A Non-Traditional Approach to Assisting Data Address Translation
Shyam Murthy, Gurindar S Sohi
TL;DR
The paper addresses data address translation bottlenecks caused by DTLB misses by introducing PC-Indexed Data Address Translation (PCAX), which uses the PC of a load to fetch PTEs from PCATs rather than from the data address. PCAX employs a two-level PCAT structure tightly coupled to the instruction path to provide translations ahead of data address calculation, augmenting but not replacing conventional DTLBs. Empirical results on ARM server traces show substantial reductions in effective CDTLB misses (roughly 2–3×) and decreases in STLB misses, with corresponding improvements in CPI and dynamic energy, while keeping storage overhead modest. The approach is designed as a no-ISA-change microarchitectural augmentation, with selective applicability to problem loads and periodic PCAT invalidation to manage freshness and activity.
Abstract
This paper proposes a novel way to assist conventional data address translation.
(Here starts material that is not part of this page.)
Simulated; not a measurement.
{"formula": "Sr(N3)2", "space_group": "Fddd", "property": "refractive index and optical absorption", "method": {"name": "r²SCAN by independent particles, moved to HSE06's gap, without excitons, local fields, phonons or spin–orbit coupling", "program": "dft", "known_error": "In our tests on 54 crystals with direct gaps over 1.2 eV, it missed the refractive index measured below the gap by 3% on average, while Abbe numbers were about a quarter too high, and absorption near the edge was often only half the measured."}, "notes": ["Local fields, which are strong in a molecule or a molecular ion, would lower the index most along its bonds, and can halve the birefringence.", "The remaining notes are on the crystal's structure and ground state.", "r²SCAN makes azides too stable beside N₂. So an azide can seem stable though the real one would release energy by giving off N₂.", "The gap in r²SCAN is typically 20 to 30% too narrow, by our tests."], "values": {"refractive_index_at_long_wavelengths": 1.86, "electronic_permittivity": 3.47, "refractive_index_at_589_nm": 1.91, "refractive_index_at_589_nm_by_polarisation": {"along a": 2.18, "along b": 1.99, "along c": 1.51}, "birefringence_at_long_wavelengths": 0.608, "birefringence_at_589_nm": 0.67, "abbe_number": 25, "onset_of_direct_absorption_at_1_per_μm_eV": 5.34, "onset_above_band_gap_eV": 0.38, "onset_of_direct_absorption_at_10_per_μm_eV": 5.52, "direct_absorption_at_589_nm_per_μm": 0, "efficiency_of_an_ideal_solar_cell_0.5_μm_thick_by_direct_absorption_percent": 0.0}, "structure": {"origin_choice": 2, "cell": {"a": 6.108, "b": 11.575, "c": 11.809}, "sites": [["Sr", "8a", 0.125, 0.125, 0.125], ["N", "16g", 0.125, 0.125, 0.5003], ["N", "32h", 0.0201, 0.3088, 0.9984]], "relaxed_in": "r²SCAN", "starting_structure": "a measured one from the Crystallography Open Database"}, "ground_state": {"method": "r²SCAN", "program": "dft", "energy_above_hull_meV_per_atom": 60, "magnetic_order": "none"}, "notes_on_the_results": {"notes": ["Every transition is moved up by 0.84 eV, which makes the least direct gap 5.00 eV, as in HSE06. The band gap in HSE06 is 4.96 eV, and without phonons nothing is absorbed between the two.", "The transition across r²SCAN's least direct gap, at Γ, is forbidden or nearly so: its Kane energy 2|p|²/m is under 0.01 eV. The first transition at that point whose mean Kane energy is 1 eV or more lies 0.34 eV higher.", "Direct absorption that is under 1 per μm, but can still matter in a thick piece, begins at the least direct gap of 5.00 eV.", "Some polarisation reaches 1 per μm at 5.33 eV, and at 5.56 eV all of them do, a spread of 0.23 eV. By axis, it is first reached at 5.33 eV along a, 5.40 eV along b and 5.56 eV along c.", "Up to 12 eV, the mean ε₂, smoothed, has a peak of 13 at 6.6 eV.", "The onsets share the error of HSE06's gap. In our tests on crystals other than halides to which it gave 4 to 6 eV, HSE06 missed 14 measured band gaps by 0.4 eV on average, nearly always too narrow, and 28 edges of absorption by as much, either way."]}, "run_times": {"this_property": ["HSE06 single point with band energies (14 atoms, 3×3×3 k-mesh, bands at 3 k-points): 32 s on 16 vCPUs (AMD EPYC).", "r²SCAN single point with independent-particle optics, 2 runs (14 atoms, 96 k-points): 6 s (1 k-point for the optics, 36 empty bands) and 92 s (55 empty bands) on 4 vCPUs (AMD EPYC).", "Together these used 15 vCPU-minutes."]}}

The approach, PC-Indexed Data Address Translation (PCAX), uses the PC of a load instruction, and not a data virtual address, to obtain the page table entry (PTE) for the data accessed by a load instruction. PCAX is intended to be used for a small subset of the static loads in a program. We observe that: (i) a small subset of static loads is responsible for most of the misses in a data translation lookaside buffer (DTLB), and (ii) often a dynamic instance of a static load instruction accesses the same PTE as the last dynamic instance, and consider PCAX for this subset. With PCAX the effective miss rate of a conventional DTLB can be cut down by a factor of 2-3X in many cases, and even more in some cases. PCAX is also beneficial in reducing the number of secondary TLB (STLB) misses. Since the tables used for PCAX can be accessed alongside instruction fetch, they can be slow, yet frequently provide a valid PTE even before the data address calculation. This results in a performance improvement, and reduced data address translation energy, in most cases.